A federally mandated study showing that four sexual-abstinence education programs were ineffective in changing the sexual behavior of teenagers is likely to play a prominent role as lawmakers prepare to decide this summer whether to renew funding for abstinence education.
Opponents of the programs say the authoritative study, conducted over 10 years by Mathematica Policy Research Inc., of Princeton, N.J., is a decisive blow to what they regard as an ill-conceived effort at social policy. But some supporters of abstinence programs say they envision that the programs could incorporate the results of the study released this month and survive in a more effective form.
Researchers examined two rural and two urban communities where students received federally financed abstinence education in the elementary and early middle school grades. Half of the more than 2,000 students studied remained abstinent. But, among the students who had sex, the median age of first intercourse, 14 years and 9 months, was about the same, regardless of whether the student had attended an abstinence program. (“Abstinence Programs Don’t Work, Largest Study to Date Concludes,” April 18, 2007.)
The two groups also tended to have the same number of sexual partners, and used contraception at the same rate.
‘Bleak’ Future
U.S. Rep. Henry A. Waxman, D-Calif., an opponent of abstinence-only sex education programs and the chairman of the House Oversight and Government Reform Committee, immediately issued a statement saying that the study, released April 13, shows such programs are ineffective and should not be funded by the federal government.
“This data supports what a growing body of public-health evidence has indicated: Abstinence-only programs don’t protect teen health,” he said in the statement. “In short, American taxpayers appear to have paid over $1 billion in federal dollars for programs that have no impact.”
The state block-grant program, known formally as the Title V, Section 510 grants of the 1996 welfare-reform act, began in fiscal 1997 and has been extended for 10 years. It is set to expire this year.
Since 1997, the federal government has given $50 million a year to states through the grant program, administered by the U.S. Department of Health and Human Services through the Administration for Children and Families. States match $3 out of every $4 they receive and distribute the money to public and private agencies for programs that teach students that they should remain sexually abstinent until marriage.

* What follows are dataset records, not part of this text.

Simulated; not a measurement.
{"formula": "Ca2Ga3Si", "space_group": "Cm", "property": "Bader charges", "method": {"name": "r²SCAN, with Bader's analysis of the density", "program": "our DFT code", "known_error": "In our tests on over 100 crystals, our DFT code's and VASP's mean charges of an element differed by 0.01 e in the median, and by about 0.3 e at most, in perchlorates, where our DFT code's match a calculation with all the electrons."}, "notes": ["Sites are numbered by element in the order of the structure's list, and are given only where an element's atoms differ by 0.05 e or more.", "A Bader charge is not an oxidation state: in a salt it's usually smaller, and in an alloy it also counts how the atoms share the space.", "Our own script averages the atoms' charges, and gives any maximum of the density on a bond between two like atoms of a non-metal or metalloid to those atoms.", "Electrons between the atoms, as in an electride, count as an atom's unless the density has a maximum there."], "values": {"mean_charges_e": {"Ca": 1.33, "Ga": -0.54, "Si": -1.02}, "charges_of_unlike_sites_e": {"Ga1": -0.49, "Ga2": -0.69, "Ga3": -0.45}, "mean_basin_volumes_Å3": {"Ca": 14.3, "Ga": 23.3, "Si": 26.1}}, "structure": {"cell": {"a": 10.808, "b": 4.27, "c": 7.074, "beta": 130.17}, "sites": [["Ca", "2a", 0, 0, 0], ["Ca", "2a", 0.1255, 0, 0.6194], ["Ga", "2a", 0.3903, 0, 0.2201], ["Ga", "2a", 0.7184, 0, 0.0158], ["Ga", "2a", 0.7322, 0, 0.4029], ["Si", "2a", 0.4104, 0, 0.609]], "relaxed_in": "r²SCAN", "starting_structure": "a calculated one from the Alexandria database"}, "ground_state": {"method": "r²SCAN", "program": "our DFT code", "energy_above_hull_meV_per_atom": 89, "magnetic_order": "none"}, "notes_on_the_results": {"notes": ["The remaining notes are on the crystal's structure and ground state.", "Another structure of this formula, one from Alexandria in space group Pmm2, lies 89 meV per atom below the crystal."]}, "run_times": {"this_property": ["Our DFT code, r²SCAN single point with Bader charges (6 atoms, 720 k-points): 43 s on 4 vCPUs (Intel Xeon)."]}}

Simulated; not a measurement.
{"formula": "RbKNa2Se2", "space_group": "P4mm", "property": "relaxed structure and formation energy", "method": {"name": "r²SCAN+rVV10", "program": "dft"}, "notes": ["A learned potential took the relaxation's first steps, and DFT finished it. No distortion of lower symmetry was looked for, except any that an order of spins or orbitals brings, so the crystal may be unstable against one.", "The hull is built from a list of measured and predicted phases of these elements, in the same method. Most of those were relaxed by a learned potential and then loosely by DFT, which in a few left the potential's cell as it was.", "A label such as Se1 counts that element's sites, in the structure's order.", "The formation energy is relative to bcc Rb, bcc K, bcc Na and trigonal Se.", "Our list of phases has no other structure of this formula, so none was compared.", "The gap in r²SCAN+rVV10 is typically 20 to 30% too narrow, by our tests."], "structure": {"cell": {"a": 4.776, "c": 7.732}, "sites": [["Rb", "1a", 0, 0, 0], ["K", "1b", 0.5, 0.5, 0.2994], ["Na", "2c", 0.5, 0, 0.6495], ["Se", "1a", 0, 0, 0.4359], ["Se", "1b", 0.5, 0.5, 0.8644]], "relaxed_in": "r²SCAN+rVV10", "before_relaxation": {"source": "a calculated one from the Open Quantum Materials Database", "space_group": "P4mm", "cell": {"a": 4.767, "c": 7.82}, "sites": [["Rb", "1a", 0, 0, 0], ["K", "1b", 0.5, 0.5, 0.2968], ["Na", "2c", 0.5, 0, 0.6478], ["Se", "1a", 0, 0, 0.4308], ["Se", "1b", 0.5, 0.5, 0.8666]]}}, "values": {"formation_energy_eV_per_atom": -1.304, "energy_above_hull_meV_per_atom": 9, "cohesive_energy_eV_per_atom": 2.87, "band_gap_eV": 2.59, "gap_is_direct": false, "least_direct_gap_eV": 2.63, "density_g_per_cm3": 3.09, "volume_Å3_per_atom": 29.4, "magnetic_order": "none", "dimensions_of_bonding": 3, "is_polar": true, "nearest_neighbours_Å": {"Na–Se": 2.9, "K–Se": 3.36, "Rb–Se": 3.37}, "neighbours": {"Rb": "5 Se (1 at 3.37 and 4 at 3.54 Å) [RbSe₅ square pyramid]", "K": "5 Se (1 at 3.36 and 4 at 3.54 Å) [KSe₅ square pyramid]", "Na": "4 Se (2 at 2.90 and 2 at 2.91 Å) [NaSe₄ tetrahedron]", "Se1": "4 Na at 2.90 Å, 1 Rb at 3.37 Å and 4 K at 3.54 Å", "Se2": "4 Na at 2.91 Å, 1 K at 3.36 Å and 4 Rb at 3.54 Å"}, "shortest_distances_of_other_pairs_Å": {"Na–Na": 3.38, "K–Na": 3.61, "Rb–Na": 3.61}, "lowest_mixture_of_other_formulas": [{"formula": "KNaSe", "space_group": "Pnma", "share_of_atoms": 0.5, "formation_energy_eV_per_atom": -1.317, "structure_is_from": "the Materials Project"}, {"formula": "RbNaSe", "space_group": "P4/nmm", "share_of_atoms": 0.5, "formation_energy_eV_per_atom": -1.309, "structure_is_by_analogy": true}], "energy_above_that_mixture_meV_per_atom": 9}, "notes_on_the_results": {"notes": ["Through its 4 Se, Na shares edges with 4 Na, and corners with 4 Na (Na–Se–Na 110 to 111°). That count leaves out Rb and K.", "No moments survive from a start with parallel spins.", "The band gap is indirect, from Z to Γ. The least direct gap lies at Γ."], "on_the_method": {"known_error": "On compounds with a large volume per atom in our tests, it missed measured formation enthalpies by 0.06 eV per atom and volumes by 1.7% on average. Its competing phases and elements may have used any of our builds. Put on one zero, their energies agreed within 0.13 meV per atom in nine of ten, but about one magnetic run in fifty ended in another state."}}, "run_times": {"relaxation_and_ground_state": ["The learned potential PET-MAD, first guess at the structure, which DFT may not use (6 atoms): 14 s on 4 vCPUs (AMD EPYC).", "r²SCAN+rVV10 single point, 2 runs (6 atoms): 13 s (75 k-points, spin-polarised) and 14 s (216 k-points) on 4 vCPUs (Intel Xeon).", "r²SCAN+rVV10 relaxation (6 atoms, 75 k-points, 5 steps): 16 s on 4 vCPUs (Intel Xeon).", "r²SCAN+rVV10 single point with band energies, 2 runs (6 atoms, 75 k-points): 13 s (bands at 59 k-points) and 14 s (bands at 11 k-points) on 4 vCPUs (Intel Xeon).", "Together these used 5.6 vCPU-minutes."]}}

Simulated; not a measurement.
{"formula": "Rb4CdV5O15Cl", "space_group": "P4", "property": "effective masses", "method": {"name": "r²SCAN without spin–orbit coupling or phonons, as the bare bands' conductivity masses, averaged over each edge's carriers at 300 K", "program": "The DFT code and BoltzTraP2 26.3.1"}, "notes": ["A carrier's mass is the harmonic mean over directions.", "The distance to the next band is the least at one k-point, among the states within 0.1 eV of the edge.", "A density-of-states mass gives the effective density of states at 300 K, and can lie under the conductivity mass where a band isn't parabolic.", "Values are capped at 50 mₑ. A heavier mass is only rough, and the interpolation's noise can make it far too light.", "The remaining notes are on the crystal's structure and ground state.", "In our tests on thirteen oxides of pentavalent V, the gap in r²SCAN was from 13% narrower than the measured one to 30% wider, and more often wider."], "caution": "Some of these results are doubtful; see the notes after them.", "values": {"electron_mass_mₑ": 16, "electron_masses_by_direction_mₑ": {"in the ab plane": 11, "along c": "over 50"}, "electron_density_of_states_mass_mₑ": 12, "effective_density_of_conduction_states_at_300_K_per_cm3": 1e+21, "conduction_bottom_at": "Z", "distance_to_the_next_conduction_band_eV": 0.98, "hole_mass_mₑ": 8.8, "hole_masses_by_direction_mₑ": {"in the ab plane": 6.5, "along c": 28}, "hole_density_of_states_mass_mₑ": 11, "effective_density_of_valence_states_at_300_K_per_cm3": 8.6e+20, "valence_top_at": "M", "distance_to_the_next_valence_band_eV": 0.02}, "structure": {"cell": {"a": 9.14, "c": 5.579}, "sites": [["Rb", "4d", 0.164, 0.325, 0], ["Cd", "1a", 0, 0, 0.5659], ["V", "1b", 0.5, 0.5, 0.5464], ["V", "4d", 0.1426, 0.6175, 0.5212], ["O", "1b", 0.5, 0.5, 0.2626], ["O", "2c", 0, 0.5, 0.6338], ["O", "4d", 0.1135, 0.7865, 0.624], ["O", "4d", 0.1415, 0.6155, 0.2285], ["O", "4d", 0.3097, 0.5529, 0.6354], ["Cl", "1a", 0, 0, 0.1016]], "relaxed_in": "r²SCAN", "starting_structure": "a measured one from the Crystallography Open Database"}, "ground_state": {"method": "r²SCAN", "program": "dft", "energy_above_hull_meV_per_atom": 0, "magnetic_order": "none"}, "notes_on_the_results": {"notes": ["Electrons, whose edge lies at Z: 10.7 mₑ in the ab plane and 2500 along c, with a harmonic mean of 16.0. Their density-of-states mass, with all bands and valleys, is 11.8 mₑ. At the edge's own wavevector, the next band lies 1.22 eV higher. Among the states within 0.1 eV of the edge, that vertical distance falls to about 0.98 eV.", "HSE06 puts the valence top at A, so the holes' masses may differ from these."], "on_the_method": {"known_error": "We have no test on bands as narrow as its electrons' and holes', whose masses depend strongly on the functional, and whose real carriers often hop as small polarons."}}, "run_times": {"this_property": ["r²SCAN single point with band energies, 5 runs (26 atoms, 24 k-points): from 11 s (bands at 26 k-points) to 91 s (bands at 320 k-points) on 16 vCPUs (AMD EPYC), summing to 4.1 min.", "r²SCAN single point with band energies (26 atoms, 24 k-points, bands at 1 k-point): 22 s on 4 vCPUs (AMD EPYC).", "BoltzTraP2, band interpolation and Boltzmann transport (26 atoms, 8 bands, 190 irreducible k-points): 3 s on 4 vCPUs (AMD EPYC).", "Together these used 68 vCPU-minutes."]}}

Robert E. Rector, a senior research fellow at the Heritage Foundation, a Washington think tank, said in his own statement that the study was flawed because it looked at old programs and the students in the programs received little or no follow-up support of the abstinence message.
Mr. Rector, working with former U.S. Sen. Lauch Faircloth, a Republican from North Carolina, was one of the original crafters of the federal abstinence-education program.
“This is really a debate about values,” Mr. Rector said in an interview last week. “If it’s a forthright debate about values, then [the state grant program] will do just fine.”
But Mr. Rector said he was pessimistic about the future of the program he helped create, calling the outlook for it “bleak.”
“I think there will be a strong effort to change the programs to be abstinence in name only, and it may very well be successful,” he said.
James Wagoner, the president of Advocates for Youth, a Washington organization that supports comprehensive sex education that includes information about contraception, said he hoped that the report would bring federal abstinence funding to an end.
Improvements?
“There is an extraordinary litany of reports and findings that should have stopped these programs dead in their tracks seven years ago,” Mr. Wagoner said. “The evolution of the programs, far from bad to better, has been from bad to worse.”
But others said that they believed abstinence programs could be improved through the findings of the study.
Abstinence programs have already improved and evolved since the early days of the grant program, said Valerie Huber, the executive director of the National Abstinence Education Association, based in Washington. For instance, she said, they focus on consistent reinforcement of their message.
“You can’t give a message once and expect it to stick for the rest of their lives,” she said.
And the Mathematica study noted that students who had positive peer support tended to remain abstinent. That element could possibly be emphasized in future abstinence programs, said Harry Wilson, an associate commissioner for the Family and Youth Services bureau, an agency within the Health and Human Services Department that oversees the programs.
“There’s a whole lot of things that could change as the result of good research,” Mr. Wilson said.